--- THE PROBLEM ---
In the discussion of religion and discrimination, what is called "a fairly fundamental plank of the American constitutional dispensation"?

It’s called the separation of church and state, and it’s a fairly fundamental plank of the American constitutional dispensation. You really want to dump it?
The law cannot compel you to pray over the conjugal union of a same-sex couple unless the law can compel you to pray. You may want that; I don’t.
I’ve long expressed my opinion that one of the main reasons religion remains so popular in the US is that it remains the sole area in which one is permitted to discriminate. Go God!
Religion isn’t the sole area in which you can discriminate. For one, sexual orientation, gender identity, and various other aspects of a person are not Federal protected classes for most purposes (not on par with race, gender, age, disability or veteran status–which are Federally protected classes.) Supreme Court rulings have extended some protections to these people (like in Obergefell v Ohio), but broadly speaking you can still discriminate against them as a matter of Federal law.
I can refuse to rent a residence to a gay person, solely because he is gay, as long as my State or locality doesn’t prohibit it. Many States and localities have prohibitions against this, but many (particularly in red states) do not.

--- AVAILABLE DATA ---
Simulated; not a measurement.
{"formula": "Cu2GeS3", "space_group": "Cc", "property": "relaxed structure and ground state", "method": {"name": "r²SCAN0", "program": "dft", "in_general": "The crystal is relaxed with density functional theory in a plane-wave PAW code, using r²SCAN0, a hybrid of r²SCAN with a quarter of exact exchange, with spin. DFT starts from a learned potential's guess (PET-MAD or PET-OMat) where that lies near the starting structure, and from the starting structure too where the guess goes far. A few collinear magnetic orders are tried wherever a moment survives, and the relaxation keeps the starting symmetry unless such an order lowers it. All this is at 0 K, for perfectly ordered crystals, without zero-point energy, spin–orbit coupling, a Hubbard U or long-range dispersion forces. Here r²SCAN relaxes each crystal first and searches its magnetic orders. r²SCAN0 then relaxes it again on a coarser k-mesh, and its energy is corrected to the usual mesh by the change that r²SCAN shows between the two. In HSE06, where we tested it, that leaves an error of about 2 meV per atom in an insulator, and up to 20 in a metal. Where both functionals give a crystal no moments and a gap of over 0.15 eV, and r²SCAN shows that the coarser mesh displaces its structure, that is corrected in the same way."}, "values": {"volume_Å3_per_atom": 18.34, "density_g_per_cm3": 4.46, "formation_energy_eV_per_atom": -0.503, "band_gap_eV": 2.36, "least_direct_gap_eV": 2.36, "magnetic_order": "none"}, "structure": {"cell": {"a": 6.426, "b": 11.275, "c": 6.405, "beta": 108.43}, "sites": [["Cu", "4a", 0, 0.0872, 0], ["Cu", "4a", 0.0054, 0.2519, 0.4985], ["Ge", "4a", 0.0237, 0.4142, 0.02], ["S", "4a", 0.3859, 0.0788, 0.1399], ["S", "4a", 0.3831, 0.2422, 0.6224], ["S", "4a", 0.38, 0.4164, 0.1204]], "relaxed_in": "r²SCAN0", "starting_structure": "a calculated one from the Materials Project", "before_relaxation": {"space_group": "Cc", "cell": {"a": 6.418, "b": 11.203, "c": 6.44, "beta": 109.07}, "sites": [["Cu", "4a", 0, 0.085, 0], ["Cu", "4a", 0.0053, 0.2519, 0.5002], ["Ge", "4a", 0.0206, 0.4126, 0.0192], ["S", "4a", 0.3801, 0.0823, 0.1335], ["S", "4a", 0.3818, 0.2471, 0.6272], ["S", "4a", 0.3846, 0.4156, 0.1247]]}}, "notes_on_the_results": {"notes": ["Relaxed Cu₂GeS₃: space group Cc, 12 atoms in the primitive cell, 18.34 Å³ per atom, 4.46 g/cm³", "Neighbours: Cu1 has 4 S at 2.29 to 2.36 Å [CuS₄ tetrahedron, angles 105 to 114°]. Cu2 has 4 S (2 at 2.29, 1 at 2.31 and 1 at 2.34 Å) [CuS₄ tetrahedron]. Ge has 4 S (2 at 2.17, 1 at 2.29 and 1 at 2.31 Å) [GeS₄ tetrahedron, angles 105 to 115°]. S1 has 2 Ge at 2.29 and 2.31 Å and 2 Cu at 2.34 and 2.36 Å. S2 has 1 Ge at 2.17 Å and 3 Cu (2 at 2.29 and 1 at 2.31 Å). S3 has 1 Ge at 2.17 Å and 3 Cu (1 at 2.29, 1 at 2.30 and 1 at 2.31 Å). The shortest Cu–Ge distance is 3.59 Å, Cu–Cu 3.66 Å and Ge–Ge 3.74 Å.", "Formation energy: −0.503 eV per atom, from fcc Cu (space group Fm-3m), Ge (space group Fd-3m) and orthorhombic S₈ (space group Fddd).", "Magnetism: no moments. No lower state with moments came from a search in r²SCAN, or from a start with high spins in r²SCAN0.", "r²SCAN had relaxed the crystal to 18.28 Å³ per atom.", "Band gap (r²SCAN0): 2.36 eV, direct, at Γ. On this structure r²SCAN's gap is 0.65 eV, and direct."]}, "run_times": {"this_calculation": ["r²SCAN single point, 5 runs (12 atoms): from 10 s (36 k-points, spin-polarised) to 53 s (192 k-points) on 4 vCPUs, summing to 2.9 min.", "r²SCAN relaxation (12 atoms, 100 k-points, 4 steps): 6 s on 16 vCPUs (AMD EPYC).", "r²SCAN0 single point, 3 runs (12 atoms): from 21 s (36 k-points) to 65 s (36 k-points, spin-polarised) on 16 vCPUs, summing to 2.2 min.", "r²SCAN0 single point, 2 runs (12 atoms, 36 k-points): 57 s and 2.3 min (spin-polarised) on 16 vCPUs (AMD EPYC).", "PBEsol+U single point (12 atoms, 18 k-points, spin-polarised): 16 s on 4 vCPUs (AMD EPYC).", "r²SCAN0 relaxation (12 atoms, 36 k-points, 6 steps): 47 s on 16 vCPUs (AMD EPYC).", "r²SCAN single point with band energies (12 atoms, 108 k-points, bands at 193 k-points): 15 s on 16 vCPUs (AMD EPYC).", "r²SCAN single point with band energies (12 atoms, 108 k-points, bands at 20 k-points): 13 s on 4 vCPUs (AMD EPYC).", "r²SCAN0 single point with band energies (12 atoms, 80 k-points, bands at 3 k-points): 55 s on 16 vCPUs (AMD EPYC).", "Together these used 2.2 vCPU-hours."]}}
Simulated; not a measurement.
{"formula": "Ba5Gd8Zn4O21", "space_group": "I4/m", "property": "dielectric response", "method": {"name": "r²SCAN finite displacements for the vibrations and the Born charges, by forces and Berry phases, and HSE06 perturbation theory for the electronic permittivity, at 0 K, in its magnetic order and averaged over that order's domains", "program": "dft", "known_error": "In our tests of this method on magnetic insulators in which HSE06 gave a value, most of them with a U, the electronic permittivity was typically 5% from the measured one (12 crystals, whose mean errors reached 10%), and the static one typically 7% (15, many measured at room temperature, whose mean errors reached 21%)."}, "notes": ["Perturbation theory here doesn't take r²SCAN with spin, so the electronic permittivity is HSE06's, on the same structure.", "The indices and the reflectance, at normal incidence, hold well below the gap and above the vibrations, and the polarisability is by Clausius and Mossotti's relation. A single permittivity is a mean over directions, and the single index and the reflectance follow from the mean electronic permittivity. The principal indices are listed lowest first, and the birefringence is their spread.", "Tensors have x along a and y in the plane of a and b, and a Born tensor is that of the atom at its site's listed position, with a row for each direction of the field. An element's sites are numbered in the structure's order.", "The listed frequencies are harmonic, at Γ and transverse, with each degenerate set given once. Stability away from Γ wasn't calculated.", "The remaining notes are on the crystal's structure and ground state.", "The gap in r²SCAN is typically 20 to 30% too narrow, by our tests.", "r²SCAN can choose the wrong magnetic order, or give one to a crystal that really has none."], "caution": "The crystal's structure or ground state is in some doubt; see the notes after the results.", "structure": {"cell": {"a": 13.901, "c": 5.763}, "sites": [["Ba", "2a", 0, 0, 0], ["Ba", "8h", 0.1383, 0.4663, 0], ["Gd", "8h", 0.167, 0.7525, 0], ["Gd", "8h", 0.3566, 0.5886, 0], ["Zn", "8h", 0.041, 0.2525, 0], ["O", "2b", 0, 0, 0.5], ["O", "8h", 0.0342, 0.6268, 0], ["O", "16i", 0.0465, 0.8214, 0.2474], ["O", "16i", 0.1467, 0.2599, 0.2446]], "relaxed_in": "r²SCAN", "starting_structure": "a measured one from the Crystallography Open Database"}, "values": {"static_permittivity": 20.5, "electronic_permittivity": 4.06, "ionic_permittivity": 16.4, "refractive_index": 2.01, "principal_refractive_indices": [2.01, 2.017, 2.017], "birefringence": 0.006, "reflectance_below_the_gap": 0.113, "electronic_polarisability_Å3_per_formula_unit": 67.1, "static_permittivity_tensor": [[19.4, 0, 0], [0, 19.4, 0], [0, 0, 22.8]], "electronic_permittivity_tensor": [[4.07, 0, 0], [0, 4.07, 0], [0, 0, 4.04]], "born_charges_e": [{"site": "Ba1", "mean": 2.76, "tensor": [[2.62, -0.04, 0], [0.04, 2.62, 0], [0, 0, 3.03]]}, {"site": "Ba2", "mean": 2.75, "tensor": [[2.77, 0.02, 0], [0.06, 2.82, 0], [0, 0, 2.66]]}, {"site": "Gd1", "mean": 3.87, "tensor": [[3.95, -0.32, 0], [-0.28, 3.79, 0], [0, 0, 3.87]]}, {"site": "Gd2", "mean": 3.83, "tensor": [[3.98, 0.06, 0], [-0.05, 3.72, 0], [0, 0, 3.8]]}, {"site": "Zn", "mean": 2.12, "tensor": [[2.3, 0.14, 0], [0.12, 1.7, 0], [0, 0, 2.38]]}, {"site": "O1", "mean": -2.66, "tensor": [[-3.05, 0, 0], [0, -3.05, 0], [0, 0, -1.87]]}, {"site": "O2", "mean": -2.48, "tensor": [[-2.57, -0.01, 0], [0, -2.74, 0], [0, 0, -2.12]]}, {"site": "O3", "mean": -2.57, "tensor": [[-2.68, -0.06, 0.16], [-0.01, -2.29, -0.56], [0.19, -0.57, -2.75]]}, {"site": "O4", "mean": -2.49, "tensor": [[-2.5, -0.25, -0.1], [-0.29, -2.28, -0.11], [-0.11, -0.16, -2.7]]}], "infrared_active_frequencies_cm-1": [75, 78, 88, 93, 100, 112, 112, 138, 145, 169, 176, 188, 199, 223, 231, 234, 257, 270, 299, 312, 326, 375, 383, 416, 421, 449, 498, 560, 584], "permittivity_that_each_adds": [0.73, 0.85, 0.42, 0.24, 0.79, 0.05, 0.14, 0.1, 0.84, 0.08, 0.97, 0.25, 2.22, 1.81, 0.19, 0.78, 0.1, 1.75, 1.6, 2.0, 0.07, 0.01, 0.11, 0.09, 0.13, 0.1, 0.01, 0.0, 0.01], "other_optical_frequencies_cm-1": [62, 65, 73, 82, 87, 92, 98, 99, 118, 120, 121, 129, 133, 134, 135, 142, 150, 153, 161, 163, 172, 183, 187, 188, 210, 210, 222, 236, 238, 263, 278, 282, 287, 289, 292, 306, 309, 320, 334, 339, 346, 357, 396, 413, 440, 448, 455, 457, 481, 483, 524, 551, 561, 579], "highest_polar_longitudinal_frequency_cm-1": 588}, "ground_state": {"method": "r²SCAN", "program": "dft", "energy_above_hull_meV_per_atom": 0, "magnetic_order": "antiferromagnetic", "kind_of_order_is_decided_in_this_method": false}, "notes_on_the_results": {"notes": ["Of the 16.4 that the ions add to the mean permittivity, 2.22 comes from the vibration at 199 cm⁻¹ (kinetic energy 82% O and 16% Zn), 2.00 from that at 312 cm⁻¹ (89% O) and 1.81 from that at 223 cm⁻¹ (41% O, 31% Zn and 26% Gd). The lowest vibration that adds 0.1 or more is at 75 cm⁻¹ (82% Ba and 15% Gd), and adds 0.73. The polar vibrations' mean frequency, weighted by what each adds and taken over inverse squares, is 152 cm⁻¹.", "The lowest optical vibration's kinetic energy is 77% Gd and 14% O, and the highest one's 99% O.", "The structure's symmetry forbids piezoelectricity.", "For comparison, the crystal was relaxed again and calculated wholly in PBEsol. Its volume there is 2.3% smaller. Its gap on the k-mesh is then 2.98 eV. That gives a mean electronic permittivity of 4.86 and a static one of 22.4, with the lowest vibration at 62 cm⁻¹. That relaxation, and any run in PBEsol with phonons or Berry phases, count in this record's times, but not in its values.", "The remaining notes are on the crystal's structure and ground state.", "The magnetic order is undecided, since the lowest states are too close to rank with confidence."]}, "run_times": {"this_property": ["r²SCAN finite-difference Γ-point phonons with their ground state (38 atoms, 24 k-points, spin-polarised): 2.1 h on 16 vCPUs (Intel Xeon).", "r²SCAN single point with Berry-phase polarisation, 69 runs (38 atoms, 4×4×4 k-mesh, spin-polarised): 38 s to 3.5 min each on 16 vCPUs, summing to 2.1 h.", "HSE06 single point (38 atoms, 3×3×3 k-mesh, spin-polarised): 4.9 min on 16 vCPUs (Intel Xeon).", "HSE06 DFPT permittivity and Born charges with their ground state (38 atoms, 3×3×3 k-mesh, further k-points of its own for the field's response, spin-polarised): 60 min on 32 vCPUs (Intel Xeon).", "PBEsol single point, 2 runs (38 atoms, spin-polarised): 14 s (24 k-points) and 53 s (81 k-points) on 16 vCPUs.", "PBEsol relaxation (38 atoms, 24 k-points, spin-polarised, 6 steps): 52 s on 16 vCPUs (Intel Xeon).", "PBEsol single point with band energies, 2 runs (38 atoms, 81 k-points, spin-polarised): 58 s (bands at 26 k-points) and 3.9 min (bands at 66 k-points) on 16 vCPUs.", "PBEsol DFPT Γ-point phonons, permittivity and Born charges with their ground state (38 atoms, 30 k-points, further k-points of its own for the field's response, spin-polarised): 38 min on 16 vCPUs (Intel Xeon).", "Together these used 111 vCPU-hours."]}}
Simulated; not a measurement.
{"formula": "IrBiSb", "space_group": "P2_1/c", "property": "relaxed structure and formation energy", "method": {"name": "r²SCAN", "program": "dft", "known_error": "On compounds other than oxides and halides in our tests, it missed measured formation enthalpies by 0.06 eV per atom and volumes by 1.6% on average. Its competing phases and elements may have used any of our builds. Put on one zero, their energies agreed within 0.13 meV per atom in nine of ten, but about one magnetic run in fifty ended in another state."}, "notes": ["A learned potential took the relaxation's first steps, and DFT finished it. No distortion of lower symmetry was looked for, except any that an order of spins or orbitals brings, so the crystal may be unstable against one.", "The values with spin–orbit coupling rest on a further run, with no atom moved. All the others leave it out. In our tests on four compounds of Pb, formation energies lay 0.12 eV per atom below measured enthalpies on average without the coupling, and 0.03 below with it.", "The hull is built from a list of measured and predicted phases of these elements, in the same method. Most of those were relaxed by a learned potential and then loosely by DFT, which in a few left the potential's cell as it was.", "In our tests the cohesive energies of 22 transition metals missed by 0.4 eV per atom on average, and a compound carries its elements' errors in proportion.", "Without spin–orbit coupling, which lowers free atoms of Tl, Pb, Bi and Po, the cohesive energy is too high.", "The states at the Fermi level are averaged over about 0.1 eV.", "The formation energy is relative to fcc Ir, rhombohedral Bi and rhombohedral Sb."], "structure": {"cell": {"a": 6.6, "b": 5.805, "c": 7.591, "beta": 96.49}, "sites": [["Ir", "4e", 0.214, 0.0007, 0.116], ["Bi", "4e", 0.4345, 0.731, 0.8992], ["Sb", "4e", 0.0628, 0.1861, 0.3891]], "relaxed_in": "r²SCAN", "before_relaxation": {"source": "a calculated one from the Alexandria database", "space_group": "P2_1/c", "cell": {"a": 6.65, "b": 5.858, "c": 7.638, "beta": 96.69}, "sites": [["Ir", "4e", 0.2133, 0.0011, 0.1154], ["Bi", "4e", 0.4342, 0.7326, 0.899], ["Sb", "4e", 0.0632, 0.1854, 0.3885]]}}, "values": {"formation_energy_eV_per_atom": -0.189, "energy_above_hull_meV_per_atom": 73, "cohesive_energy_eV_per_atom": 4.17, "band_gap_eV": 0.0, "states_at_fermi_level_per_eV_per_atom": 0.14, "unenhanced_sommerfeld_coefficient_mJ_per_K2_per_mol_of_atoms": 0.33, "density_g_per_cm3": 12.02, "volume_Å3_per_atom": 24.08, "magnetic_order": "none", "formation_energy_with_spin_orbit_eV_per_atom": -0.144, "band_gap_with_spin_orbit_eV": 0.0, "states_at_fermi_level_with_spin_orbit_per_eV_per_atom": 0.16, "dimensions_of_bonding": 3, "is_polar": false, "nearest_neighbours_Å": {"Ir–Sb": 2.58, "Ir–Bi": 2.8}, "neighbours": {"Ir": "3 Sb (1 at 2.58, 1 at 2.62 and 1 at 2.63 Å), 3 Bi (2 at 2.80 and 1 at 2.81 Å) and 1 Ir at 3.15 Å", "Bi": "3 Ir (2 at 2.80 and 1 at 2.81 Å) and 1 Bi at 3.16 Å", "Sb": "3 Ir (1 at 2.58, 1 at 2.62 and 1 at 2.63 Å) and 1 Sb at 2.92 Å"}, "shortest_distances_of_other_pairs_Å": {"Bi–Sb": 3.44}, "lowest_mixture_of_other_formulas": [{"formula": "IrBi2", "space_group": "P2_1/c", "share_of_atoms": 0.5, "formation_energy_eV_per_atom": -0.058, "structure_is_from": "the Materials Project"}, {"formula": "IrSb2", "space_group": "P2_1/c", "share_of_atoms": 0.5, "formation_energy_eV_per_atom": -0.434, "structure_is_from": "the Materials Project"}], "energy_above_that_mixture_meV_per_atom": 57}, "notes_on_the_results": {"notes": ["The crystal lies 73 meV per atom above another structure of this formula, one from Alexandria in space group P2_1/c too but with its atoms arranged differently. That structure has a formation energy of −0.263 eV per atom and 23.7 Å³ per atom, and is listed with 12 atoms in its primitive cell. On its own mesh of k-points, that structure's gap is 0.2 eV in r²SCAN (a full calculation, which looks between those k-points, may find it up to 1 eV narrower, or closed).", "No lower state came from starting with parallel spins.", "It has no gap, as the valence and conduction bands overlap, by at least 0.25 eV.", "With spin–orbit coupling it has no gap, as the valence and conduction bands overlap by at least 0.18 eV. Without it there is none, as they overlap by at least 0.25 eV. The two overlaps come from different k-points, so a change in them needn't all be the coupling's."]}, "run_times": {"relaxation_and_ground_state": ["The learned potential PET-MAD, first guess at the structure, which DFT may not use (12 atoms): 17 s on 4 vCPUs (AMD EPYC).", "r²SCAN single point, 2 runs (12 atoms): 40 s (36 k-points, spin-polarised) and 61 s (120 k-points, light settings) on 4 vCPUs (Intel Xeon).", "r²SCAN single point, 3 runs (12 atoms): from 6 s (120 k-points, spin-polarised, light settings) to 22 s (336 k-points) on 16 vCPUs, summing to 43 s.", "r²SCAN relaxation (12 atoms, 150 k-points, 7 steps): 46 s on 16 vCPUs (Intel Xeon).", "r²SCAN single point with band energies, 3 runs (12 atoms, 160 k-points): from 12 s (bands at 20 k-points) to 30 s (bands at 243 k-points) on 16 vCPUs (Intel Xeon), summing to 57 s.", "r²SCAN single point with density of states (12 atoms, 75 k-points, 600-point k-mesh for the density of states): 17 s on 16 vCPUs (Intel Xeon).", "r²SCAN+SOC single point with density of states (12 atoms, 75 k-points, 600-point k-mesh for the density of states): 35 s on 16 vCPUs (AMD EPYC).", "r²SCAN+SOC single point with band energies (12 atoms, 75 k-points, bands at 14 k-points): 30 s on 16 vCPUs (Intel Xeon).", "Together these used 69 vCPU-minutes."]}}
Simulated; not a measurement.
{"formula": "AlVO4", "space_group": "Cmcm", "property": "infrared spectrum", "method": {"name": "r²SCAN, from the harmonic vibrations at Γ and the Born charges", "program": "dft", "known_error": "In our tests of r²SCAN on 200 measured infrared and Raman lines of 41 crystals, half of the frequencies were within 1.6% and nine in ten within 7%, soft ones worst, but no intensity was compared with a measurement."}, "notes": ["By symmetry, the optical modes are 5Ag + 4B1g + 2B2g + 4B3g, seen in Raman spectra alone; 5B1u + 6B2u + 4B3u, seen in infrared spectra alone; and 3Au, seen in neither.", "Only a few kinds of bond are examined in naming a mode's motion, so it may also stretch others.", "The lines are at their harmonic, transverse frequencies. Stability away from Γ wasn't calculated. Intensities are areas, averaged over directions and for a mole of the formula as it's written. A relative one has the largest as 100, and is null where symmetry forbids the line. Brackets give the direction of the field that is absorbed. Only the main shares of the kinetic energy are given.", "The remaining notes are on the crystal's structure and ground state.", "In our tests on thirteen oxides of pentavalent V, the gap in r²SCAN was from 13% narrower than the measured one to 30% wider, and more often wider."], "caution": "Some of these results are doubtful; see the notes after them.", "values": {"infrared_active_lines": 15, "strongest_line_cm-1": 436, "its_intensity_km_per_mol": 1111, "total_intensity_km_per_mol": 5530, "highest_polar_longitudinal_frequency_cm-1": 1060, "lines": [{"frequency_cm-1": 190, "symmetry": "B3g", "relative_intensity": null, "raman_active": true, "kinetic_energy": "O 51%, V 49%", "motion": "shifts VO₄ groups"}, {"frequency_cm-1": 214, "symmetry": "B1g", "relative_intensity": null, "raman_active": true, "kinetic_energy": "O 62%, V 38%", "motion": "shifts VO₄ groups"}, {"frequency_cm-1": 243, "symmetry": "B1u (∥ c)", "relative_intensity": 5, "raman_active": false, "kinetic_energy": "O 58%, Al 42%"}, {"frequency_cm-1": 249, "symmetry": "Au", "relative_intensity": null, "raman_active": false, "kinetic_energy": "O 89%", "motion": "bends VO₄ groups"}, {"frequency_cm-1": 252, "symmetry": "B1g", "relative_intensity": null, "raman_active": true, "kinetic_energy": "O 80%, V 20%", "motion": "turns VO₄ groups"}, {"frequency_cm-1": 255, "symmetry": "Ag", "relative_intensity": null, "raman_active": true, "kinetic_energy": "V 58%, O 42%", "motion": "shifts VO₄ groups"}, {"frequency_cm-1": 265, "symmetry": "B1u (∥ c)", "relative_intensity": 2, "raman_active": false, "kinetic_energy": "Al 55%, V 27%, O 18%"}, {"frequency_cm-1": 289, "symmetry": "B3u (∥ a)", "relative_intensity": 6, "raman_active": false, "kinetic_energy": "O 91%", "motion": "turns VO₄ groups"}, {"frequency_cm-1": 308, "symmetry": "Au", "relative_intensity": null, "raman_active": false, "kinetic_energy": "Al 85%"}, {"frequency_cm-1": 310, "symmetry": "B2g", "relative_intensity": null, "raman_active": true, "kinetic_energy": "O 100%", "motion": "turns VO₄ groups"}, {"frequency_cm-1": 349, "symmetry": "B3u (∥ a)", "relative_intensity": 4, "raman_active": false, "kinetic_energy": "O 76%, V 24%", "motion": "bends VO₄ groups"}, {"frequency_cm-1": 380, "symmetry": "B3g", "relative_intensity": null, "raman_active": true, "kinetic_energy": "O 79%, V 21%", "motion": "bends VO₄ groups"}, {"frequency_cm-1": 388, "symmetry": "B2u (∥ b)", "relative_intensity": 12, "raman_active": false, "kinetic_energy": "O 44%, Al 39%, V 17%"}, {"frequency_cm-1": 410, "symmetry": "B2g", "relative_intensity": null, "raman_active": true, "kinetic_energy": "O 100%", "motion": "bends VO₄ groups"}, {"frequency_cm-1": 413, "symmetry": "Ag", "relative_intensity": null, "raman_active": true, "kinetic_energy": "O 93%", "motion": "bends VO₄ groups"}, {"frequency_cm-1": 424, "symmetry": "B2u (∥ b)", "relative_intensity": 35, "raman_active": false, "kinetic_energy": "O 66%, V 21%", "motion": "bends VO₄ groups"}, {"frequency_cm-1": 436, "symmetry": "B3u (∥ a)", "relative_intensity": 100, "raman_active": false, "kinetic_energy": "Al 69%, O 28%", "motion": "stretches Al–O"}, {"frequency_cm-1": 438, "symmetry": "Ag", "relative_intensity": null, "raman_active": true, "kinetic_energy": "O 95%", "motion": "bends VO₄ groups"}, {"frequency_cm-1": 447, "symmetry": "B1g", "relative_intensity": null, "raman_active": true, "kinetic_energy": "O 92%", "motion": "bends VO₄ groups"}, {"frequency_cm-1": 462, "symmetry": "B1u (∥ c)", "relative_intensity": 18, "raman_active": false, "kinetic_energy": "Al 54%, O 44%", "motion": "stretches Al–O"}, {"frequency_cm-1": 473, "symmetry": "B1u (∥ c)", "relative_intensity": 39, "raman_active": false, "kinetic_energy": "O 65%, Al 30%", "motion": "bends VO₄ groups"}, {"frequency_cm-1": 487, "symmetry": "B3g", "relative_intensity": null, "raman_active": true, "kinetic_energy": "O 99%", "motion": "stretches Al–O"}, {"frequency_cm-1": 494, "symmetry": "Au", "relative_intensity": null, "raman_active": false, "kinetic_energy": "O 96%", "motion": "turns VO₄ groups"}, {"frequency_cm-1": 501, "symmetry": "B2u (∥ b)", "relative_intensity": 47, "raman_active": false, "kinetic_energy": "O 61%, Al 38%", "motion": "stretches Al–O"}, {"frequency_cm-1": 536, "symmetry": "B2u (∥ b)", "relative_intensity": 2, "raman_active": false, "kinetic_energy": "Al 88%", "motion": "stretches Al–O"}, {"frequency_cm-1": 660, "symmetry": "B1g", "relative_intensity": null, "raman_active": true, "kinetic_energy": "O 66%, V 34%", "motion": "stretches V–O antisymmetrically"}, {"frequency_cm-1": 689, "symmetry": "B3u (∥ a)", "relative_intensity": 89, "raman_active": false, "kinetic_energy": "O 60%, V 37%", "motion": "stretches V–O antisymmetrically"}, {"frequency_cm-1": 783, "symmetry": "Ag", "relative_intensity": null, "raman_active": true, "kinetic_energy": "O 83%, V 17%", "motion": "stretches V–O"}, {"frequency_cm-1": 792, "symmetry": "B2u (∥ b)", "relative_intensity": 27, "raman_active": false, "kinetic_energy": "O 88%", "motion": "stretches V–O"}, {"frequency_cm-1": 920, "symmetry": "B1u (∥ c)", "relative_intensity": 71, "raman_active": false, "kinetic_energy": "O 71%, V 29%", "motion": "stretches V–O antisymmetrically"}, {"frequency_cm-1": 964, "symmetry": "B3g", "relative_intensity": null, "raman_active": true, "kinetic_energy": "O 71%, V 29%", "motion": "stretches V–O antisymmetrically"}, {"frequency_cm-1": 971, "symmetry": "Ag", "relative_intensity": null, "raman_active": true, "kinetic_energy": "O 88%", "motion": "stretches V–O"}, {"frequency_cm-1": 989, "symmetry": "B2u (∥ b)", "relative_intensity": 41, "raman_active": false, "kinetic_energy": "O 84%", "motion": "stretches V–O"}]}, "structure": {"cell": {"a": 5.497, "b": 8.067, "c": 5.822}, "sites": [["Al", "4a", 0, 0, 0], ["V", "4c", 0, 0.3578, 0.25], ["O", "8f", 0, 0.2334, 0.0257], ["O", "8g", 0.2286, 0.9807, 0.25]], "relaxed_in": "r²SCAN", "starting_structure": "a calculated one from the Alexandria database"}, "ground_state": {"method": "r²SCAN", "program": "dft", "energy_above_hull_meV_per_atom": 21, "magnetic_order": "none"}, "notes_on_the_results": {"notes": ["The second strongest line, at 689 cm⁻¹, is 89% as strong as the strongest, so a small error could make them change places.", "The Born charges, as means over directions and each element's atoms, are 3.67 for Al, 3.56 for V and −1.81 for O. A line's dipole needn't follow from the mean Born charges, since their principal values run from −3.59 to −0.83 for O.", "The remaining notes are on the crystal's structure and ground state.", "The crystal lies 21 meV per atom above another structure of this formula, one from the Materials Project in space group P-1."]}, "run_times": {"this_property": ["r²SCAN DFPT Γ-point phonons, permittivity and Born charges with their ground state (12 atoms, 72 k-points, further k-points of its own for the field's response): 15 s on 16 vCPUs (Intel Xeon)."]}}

--- RESULT FOR THIS EXERCISE ---
The separation of church and state.